Hello everyone, I encountered issues while using MFIX for simulations on a Linux system. My geometric model, built in SolidWorks and imported as an STL file, consists of a cylindrical empty chamber with six uniformly distributed inlet pipes around it, and a pressure outlet below the chamber. Using a simple pure gas model, I noticed two problems:
1.A few face elements are missing in the mesh (Figure 1). I found that models generated within the software don’t have this issue, but imported STL files consistently exhibit similar problems.

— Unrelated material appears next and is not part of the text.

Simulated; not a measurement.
{"step": "Mo(N(CH3)2)N* + H* → MoN* + HN(CH3)2*", "face": "β-Mo₂N(001)", "about": "Part of a network of reactions for the thermal atomic layer deposition of Mo2N on itself. The slab was cut from the crystal at rev-vdW-DF2's lattice (a = 4.244, c = 7.987 Å), and is 10.3 Å thick, with its lowest 67% of atoms held and Mo and N outermost. In rev-vdW-DF2 it had the lowest surface energy of 12 endings with the film's own formula, of 8 low-index faces that aren't polar, each in its smallest cell. In rev-vdW-DF2's tests of this slab with Cl, CO and an adatom, a finer k-mesh than the energies' moved an energy of adsorption by up to 0.03 eV (1.3%), a wider cell (where the site was the same) by 0.01 eV (0.4%), and more held layers by 0.01 eV (0.6%), where the percentages are of those energies' mean size. In rev-vdW-DF2 3.5% of the bulk crystal's phonon modes are imaginary, down to 125i cm⁻¹, so it may distort, though this slab didn't. By that functional's static energies this ending would take up more N wherever the film is stable, so a lone fragment here binds to a face that would probably be partly covered. Vibrations are taken on a rigid slab, so by the reduced mass the stretch of a bond to one of its N, other than H's, can be a quarter or more too low. The film is taken to be this form of the crystal, though it may grow in another, or be amorphous.", "method": "Plane-wave PAW DFT in our DFT code. rev-vdW-DF2 made the structures and vibrations, from starts that learned potentials proposed, and r²SCAN+rVV10, optB88-vdW and RPBE are single points on those structures. optB88-vdW is close kin to rev-vdW-DF2, so their agreement shows little, and RPBE has no dispersion, so it binds large fragments too weakly. A star marks what is adsorbed. Each fragment is alone in its cell on a clean face, where a film that grows is crowded and rough. Energies are electronic, with no zero-point energy unless they say so. The slab is Mo72N36, with its lowest 72 atoms held, in a cell of 1.08 nm² by 30 Å, with a dipole correction. Its k-mesh is 2×2 shifted for structures and 3×3 shifted for energies, which are extrapolated from a Gaussian smearing of 0.2 eV. Each energy had a search for lower electronic states. rev-vdW-DF2's also tested for a magnet, and the other methods have spin only where it found one. Reactants and products are each at their lowest found, and apart, from runs that aren't among those timed here. Atoms count as bonded within 1.22 times the sum of their covalent radii plus 0.1 Å, and hollows of different stacking aren't told apart.", "search": "The learned potential PET-MAD began 18 scans and 40 guesses with the bonds half made, and refined the lowest, which it also tried at 24 other places. Another learned potential climbed from 32 copies of the lowest tops. DFT tried 3 of the lowest paths, and a lower one may exist. Moves between sites and conformers are taken to be faster than the step. One calculator jumped between all these structures, which is the likely cause of any warning on its trajectory's energy.", "known_errors": ["Against 15 barriers of small molecules on Ru, Rh, Ir and NiAl, derived from measurements (three are those of functionals that match molecular beams, one of them RPBE), the mean absolute error was 0.41 eV (46% of the mean size) in rev-vdW-DF2, 0.50 (55%) in r²SCAN+rVV10, 0.35 (39%) in optB88-vdW and 0.16 (18%) in RPBE. On average rev-vdW-DF2 put the 7 from the gas 0.56 eV (77%) too low, the 5 splittings on the surface 0.29 eV (31%) too low and the 3 recombinations 0.28 eV (22%) too high. In rev-vdW-DF2, 29 differences between them of over 0.2 eV (0.87 on average) were 58% off, and 86% had the right sign. So rev-vdW-DF2 missed our pass mark (0.2 eV and 25%, with differences under 50% off and 85% right in sign). RPBE met it. Trends between faces are barely tested. No measured case had a halogen, a precursor or a large ligand, or was on Mo or a silicide.", "In all 26 whole reactions that were checked against tabulated enthalpies (of metal halides, carbonyls and RuO₄), all four methods put the way from the gaseous precursor to the film too far uphill, by a mean 1.6 to 1.9 eV a molecule (47% to 57% of the mean size). Their spread doesn't show this error, and how it's shared among the steps is unknown.", "A random 162 steps were searched again on PET-MAD alone, about three times as hard and from another seed. In rev-vdW-DF2 its top was over 0.1 eV lower (about 14% of a typical barrier) in 24, and that much higher in 11. Only 10 of the lower ones were converged saddles that lead to the products, and those were at most 0.5 eV lower.", "As a test of the program alone, VASP made r²SCAN+rVV10 single points on the same structures for 83 steps of smaller fragments without spin. Its barriers differed from our DFT code's by a mean 0.003 eV (0.5% of their mean size), and by at most 0.01."], "outcome": "The top is a saddle that was converged on DFT's forces, with a negative curvature along its mode. DFT relaxations from its two sides gave the structures before and after it. It's the highest point of a path of several stages, not all of which DFT followed.", "top_above_the_reactants_eV": {"rev-vdW-DF2": 1.72, "r²SCAN+rVV10": 1.78, "optB88-vdW": 1.75, "RPBE": 1.71, "range": "0.07 eV, 4% of their mean size (0.06 eV without RPBE)"}, "reaction_energy_eV": {"rev-vdW-DF2": 0.82, "r²SCAN+rVV10": 0.92, "optB88-vdW": 0.75, "RPBE": 0.77, "range": "0.17 eV, 21% of their mean size (0.17 eV without RPBE)", "signs": "agree"}, "rates": {"about": "By transition-state theory, at kT/h over the highest in free energy of the top and the two sides, with no tunnelling, diffusion or count of equivalent paths. Where two fragments meet, a constant is per site, and is to be multiplied by both coverages. The adsorbate's atoms vibrate harmonically on a rigid slab, with imaginary modes and those under 50 cm⁻¹ raised to that, which understates the entropy of what is loosely bound.", "°C": [200, 300, 400], "forward": {"rev-vdW-DF2_zero_point_change_to_the_top_eV": 0.02, "rev-vdW-DF2_prefactor_over_the_top_at_300_°C_per_s": "3.4e+12", "log10_rate_constant_per_s": {"rev-vdW-DF2": [-6.0, -2.7, -0.5], "r²SCAN+rVV10": [-6.6, -3.3, -0.9], "optB88-vdW": [-6.3, -3.0, -0.7], "RPBE": [-5.9, -2.7, -0.4], "range": [0.7, 0.6, 0.5], "range_without_RPBE": [0.6, 0.6, 0.4]}}, "backward": {"rev-vdW-DF2_zero_point_change_to_the_top_eV": -0.21, "rev-vdW-DF2_prefactor_over_the_top_at_300_°C_per_s": "1.6e+12", "log10_rate_constant_per_s": {"rev-vdW-DF2": [4.9, 6.2, 7.2], "r²SCAN+rVV10": [5.2, 6.5, 7.4], "optB88-vdW": [3.8, 5.3, 6.4], "RPBE": [4.4, 5.8, 6.8], "range": [1.4, 1.2, 1.0], "range_without_RPBE": [1.4, 1.2, 1.0]}}}, "in_rev-vdW-DF2": {"apart": {"Mo(N(CH3)2)N*": "Mo to 4 Mo; N to 1 Mo (×2)", "H*": "H to 4 Mo", "MoN*": "Mo to 4 Mo; N to 2 Mo", "HN(CH3)2*": "N to 1 Mo"}, "along_the_path": {"before": {"eV_against_the_top_on_the_structures_mesh": -1.56, "parting_Mo1–N6_Å": 2.17, "forming_N6–H12_Å": 2.72, "bonded": "Mo to 4 Mo; N to 1 Mo (×2); H to 1 Mo"}, "top": {"eV_against_the_top_on_the_structures_mesh": 0.0, "parting_Mo1–N6_Å": 2.37, "forming_N6–H12_Å": 1.34, "bonded": "Mo to 4 Mo; N to 1 Mo (×2)"}, "after": {"eV_against_the_top_on_the_structures_mesh": -0.35, "parting_Mo1–N6_Å": 2.72, "forming_N6–H12_Å": 1.05, "bonded": "Mo to 4 Mo; N to 1 Mo (×2)"}}, "at_the_top": {"bonds_to_the_slab_Å": {"Mo1–Mo(s)": [2.68, 2.71, 2.75, 2.96], "N6–Mo(s)": [2.29], "N11–Mo(s)": [2.01]}, "own_bonds_Å": {"Mo1–N6": 2.37, "C2–N6": 1.48, "Mo1–C7": 2.56, "N6–C7": 1.47, "Mo1–H9": 2.08, "C7–H9": 1.14, "Mo1–N11": 1.76, "Mo1–H12": 1.86, "N6–H12": 1.34}, "bader_charge_e": -0.58, "bader_charges_e": {"Mo1": 0.73, "C2": 0.29, "N6": -1.0, "C7": 0.24, "N11": -1.02}, "work_function_eV": {"clean": 4.15, "with_it": 3.55}, "d_band_centre_of_the_bonded_atoms_when_clean_eV": -0.3, "largest_move_of_a_slab_atom_Å": 0.15, "wavenumbers_cm-1": "1234i 102 107 118 150 186 192 234 264 282 314 352 405 453 468 710 831 874 1024 1050 1097 1113 1180 1316 1374 1403 1421 1441 1519 1675 2476 2892 2900 2955 2971 2977", "structure_Å": "Mo1 0.00 0.00 1.61; C2 -1.47 -3.22 2.66; H3 -0.79 -3.94 2.16; H4 -2.51 -3.58 2.59; H5 -1.17 -3.16 3.72; N6 -1.36 -1.90 2.01; C7 -2.05 -0.90 2.84; H8 -3.14 -0.99 2.70; H9 -1.90 0.17 2.45; H10 -1.79 -0.97 3.91; N11 1.31 1.17 1.76; H12 -0.03 -1.84 1.85; Mo(s) 1.46 1.35 -0.23; Mo(s) -1.57 -1.69 -0.25; Mo(s) 1.35 -1.57 -0.20; Mo(s) -1.48 1.27 -0.23"}}, "doubts": ["Some of these results are doubtful; see the notes after them."], "notes_on_the_results": {"doubts": ["Just after this saddle the step's new bond is made and its old one hasn't fully parted, so this is only one of its stages. Another may be higher than was found."]}, "run_times": ["a search for a fragment's poses with the learned potential PET-MAD (119 atoms): 772 s on 16 vCPUs (AMD EPYC).", "a search for a step's saddles with the learned potential PET-MAD (120 atoms): 2,553 s on 16 vCPUs (Intel Xeon).", "rev-vdW-DF2 search for a saddle and its ends in our DFT code, with the learned potential PET-MAD choosing the steps, 2 runs (120 atoms): 2,885 to 2,939 s each on 16 vCPUs (Intel Xeon).", "rev-vdW-DF2 relaxation of a slab in our DFT code (108 atoms): 56 s on 16 vCPUs (AMD EPYC).", "rev-vdW-DF2 single point on a slab in our DFT code, with a search for lower electronic states, 3 runs (108 to 120 atoms): 44 to 1,113 s each on 16 vCPUs (AMD EPYC, Intel Xeon).", "r²SCAN+rVV10 single point on a slab in our DFT code, with a search for lower electronic states, 2 runs (108 to 120 atoms): 206 to 531 s each on 16 vCPUs (AMD EPYC, Intel Xeon).", "optB88-vdW single point on a slab in our DFT code, with a search for lower electronic states, 2 runs (108 to 120 atoms): 107 to 132 s each on 16 vCPUs (AMD EPYC, Intel Xeon).", "RPBE single point on a slab in our DFT code, with a search for lower electronic states, 2 runs (108 to 120 atoms): 61 to 166 s each on 16 vCPUs (AMD EPYC, Intel Xeon).", "searches for saddles and their ends with a learned potential, and not DFT (120 atoms): 40 s on one shared H100.", "rev-vdW-DF2 force constants of an adsorbate by finite differences in our DFT code, 2 runs (120 atoms): 929 to 1,056 s each on 16 vCPUs (AMD EPYC, Intel Xeon)."]}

2.Some of the six inlet pipes are not perpendicular to the computational domain boundary. To make the gas enter the central chamber along the pipe direction, I tried setting x and z component velocities at the mass inlets—for example, 10 in the z-direction and 10√3 in the x-direction to ensure a resultant velocity of 20 with the correct direction. However, this setup causes uneven gas velocity distribution in these pipes, which differs significantly from the velocity profiles in pipes perpendicular to the boundary. The figure below is a gas velocity cloud map, where the vertical pipe pointed by the yellow arrow is different from the non-vertical pipe pointed by the blue arrow. I’m unsure if this relates to mesh quality or how component velocities are set. Could you advise on how to ensure uniform gas inflow along the pipes?Thank you for your help!

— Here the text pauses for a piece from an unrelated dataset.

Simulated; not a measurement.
{"material": "amorphous Al₆₀Si₄₀ oxynitride with 10% N", "family": "silicate glasses and oxynitrides", "design": {"base": "Si", "second": "Al", "second_percent": 60, "third": null, "third_percent": 0, "fourth": null, "fourth_percent": 0, "nitrogen": 10}, "nominal_atomic_percent": {"Al": 22.91, "N": 6.18, "O": 55.64, "Si": 15.27}, "method": "The learned potential PET-MAD-S 1.6 cooled 6 melts of about 98 atoms (starting temperature 3700 to 4300 K) at 82 to 94 K/ps, with its pressure corrected to DFT's, to 45% of their starting temperature, and then to 300 K in a few ps. r²SCAN+rVV10 then relaxed each glass's atoms and volume at 0 K. Springs kept the hot anions from pairing. So fast a quench leaves more disorder than a real glass has, and the composition may really crystallise or unmix. VASP then calculated the cells in r²SCAN+rVV10 at one k-point, without spin. A cell counts as relaxed if no force is over 0.15 eV/Å. A learned potential proposes how the ions follow a strain or a field, and directions in which it slides are pinned. That can leave one cell's modulus a fifth too high. The moduli are Voigt's averages, an upper bound. Neighbours are counted within 1.32 times the cation's usual distance to its three nearest anions, and their means are over the cations. The mean bond length averages each kind of bond's median. The formation energy is from the elements' crystals and molecules, whose runs had their own cutoff and k-meshes, with no correction. The electrons' responses are plain r²SCAN's. The spectrum is of independent electrons on a finer mesh, with the empty bands raised by HSE06's shift. Tauc's line is fitted where α is 30,000 to 200,000 per cm, and no gap is given where it ends well below the cells' lowest transitions. The index is at 633 nm, from ε∞ in a finite field, with that spectrum's dispersion.", "check_against_measurements": {"summary": "Against measurements on dense films and bulk glasses of oxides and oxynitrides, this method's mean error, and its root-mean-square error in a change, were: density 1% low and 5% (45 cases); Young's modulus 18% low and 21% (29 cases); index 1% high and 3% (34 cases); dielectric constant κ 3% low and 37% (76 cases); Tauc gap 13% low and 23% (31 cases, and 1 with no value). Over amorphous materials of all sorts, they were 1% high and 2% for 50 bond lengths, and 1% high and 13% for 53 coordination numbers. No formation energy or thermal conductivity was compared.", "properties": {"density": {"bar": "met", "least_change_taken_as_resolved": "12%"}, "Young's modulus": {"bar": "missed, with an error in a change of 21% (23% among films), against a bar of 11% and 64% for predicting no change", "least_change_taken_as_resolved": "26%"}, "refractive index": {"bar": "missed, with an error in a change of 4.1% among films, against a bar of 3.5% and 19% for predicting no change", "least_change_taken_as_resolved": "7%"}, "dielectric constant κ": {"bar": "missed, with an error in a change of 37% (45% among films), against a bar of 15% and 90% for predicting no change", "least_change_taken_as_resolved": "45%"}, "Tauc gap": {"bar": "missed, with an error in a change of 23%, against a bar of 9% and 39% for predicting no change", "least_change_taken_as_resolved": "26%"}, "mean bond length": {"bar": "missed, with an error in a change of 2.7% among films, against a bar of 2% and 22% for predicting no change", "least_change_taken_as_resolved": "4%"}, "mean coordination number": {"bar": "missed, with an error in a change of 13% (15% among films), against a bar of 10% and 69% for predicting no change", "least_change_taken_as_resolved": "17%"}}}, "density_g_per_cm3": {"mean": 2.931, "standard_error": 0.024, "cells": 6}, "youngs_modulus_gpa": {"mean": 132.604, "standard_error": 3.923, "cells": 6}, "refractive_index": {"mean": 1.664, "standard_error": 0.009, "cells": 4}, "static_dielectric_constant": {"mean": 7.408, "standard_error": 0.234, "cells": 4}, "tauc_gap_ev": {"mean": 5.754, "standard_error": 0.097, "cells": 4}, "mean_coordination": {"mean": 4.281, "standard_error": 0.031, "cells": 6}, "mean_bond_length_angstrom": {"mean": 1.754, "standard_error": 0.005, "cells": 6}, "formation_energy_ev_per_atom": {"mean": -2.874, "standard_error": 0.004, "cells": 6}, "reuss_lower_bound_on_youngs_modulus_gpa": 117.112, "neighbours": {"Al": {"N": {"number": 0.44, "median_distance_angstrom": 1.878}, "O": {"number": 4.022, "median_distance_angstrom": 1.814}}, "N": {"Al": {"number": 1.639, "median_distance_angstrom": 1.878}, "Si": {"number": 1.639, "median_distance_angstrom": 1.711}}, "O": {"Al": {"number": 1.648, "median_distance_angstrom": 1.814}, "Si": {"number": 0.924, "median_distance_angstrom": 1.632}}, "Si": {"N": {"number": 0.656, "median_distance_angstrom": 1.711}, "O": {"number": 3.356, "median_distance_angstrom": 1.632}}}, "spectrum": {"note": "Near and below the gap it includes the defect states that so fast a quench leaves.", "photon_energy_ev": [4.8, 5.3, 5.8, 6.3, 6.8, 7.3, 7.8, 8.3, 8.8], "epsilon_2": [0.0, 0.015, 0.031, 0.084, 0.179, 0.396, 0.608, 0.827, 1.093]}, "notes_on_the_results": {"remarks": ["HSE06's highest filled and lowest empty levels at Γ, which may be a defect's, lie 5.10, 4.90, 4.89, 4.53 eV apart in the cells. It puts the six levels on each side of the gap 1.06 eV further apart, on average, than r²SCAN does.", "Tauc's line is fitted to the cells' mean r²SCAN spectrum of independent electrons, raised by that much, where α is 30,000 to 200,000 cm⁻¹. α first reaches 10,000 cm⁻¹ at 6.10 eV and 100,000 cm⁻¹ at 7.65 eV.", "The cells' own indices are 1.655, 1.649, 1.662, 1.690, and those cells' mean density is 2.931 g/cm³."]}, "run_times": ["melt and quench on the learned potential PET-MAD-S 1.6 (with VASP's single points, to correct its pressure), 6 runs (97 to 102 atoms): 3,773 to 4,418 s each on 4 vCPUs (AMD EPYC, Intel Xeon).", "r²SCAN+rVV10 relaxation in VASP, 6 runs (97 to 102 atoms): 157 to 330 s each on 16 vCPUs (AMD EPYC, Intel Xeon).", "r²SCAN response to a field in VASP, 4 runs (97 to 102 atoms): 353 to 695 s each on 16 vCPUs (AMD EPYC, Intel Xeon).", "r²SCAN+rVV10 force constants in VASP, 4 runs (97 to 102 atoms): 427 to 609 s each on 16 vCPUs (AMD EPYC, Intel Xeon).", "r²SCAN+rVV10 elastic constants in VASP, 6 runs (97 to 102 atoms): 494 to 707 s each on 16 vCPUs (AMD EPYC, Intel Xeon).", "HSE06 levels in VASP, 4 runs (97 to 102 atoms): 66 to 121 s each on 16 vCPUs (AMD EPYC, Intel Xeon).", "r²SCAN optical spectrum in VASP, 4 runs (97 to 102 atoms): 246 to 450 s each on 16 vCPUs (AMD EPYC, Intel Xeon)."]}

I’ve uploaded the case file for a 0.2-second simulation run.
case.zip (4.2 MB)
Hello,
I allow the support experts answer and correct me if I am wrong, but regarding the first question, in my experience, making the .STL longer and then cropping it with the domain extents usually provides better element quality. You can always inspect the boundary mesh to check and adapt your mesh and geometry if it is doing it correctly.
Concerning the second issue, I would say that it is problably some problem with the cartesian grid and the boundary conditions at the walls. I am sorry, but I would do exactly the same as you are doing. You can probably check changing some mesh parameters to see if you get something more uniform.
Cheers
Are you worried about the graphics, or have your tried and get errors running simulations on this as well? In my experience the mesh graphics for funky designs like yours are not always the same as the real mesh.
Regarding 2): I think you might be limited by the outer “box” where boundaries are defined. Could one alternative be to bend your 6 small pipes so that the all enter through y-axis?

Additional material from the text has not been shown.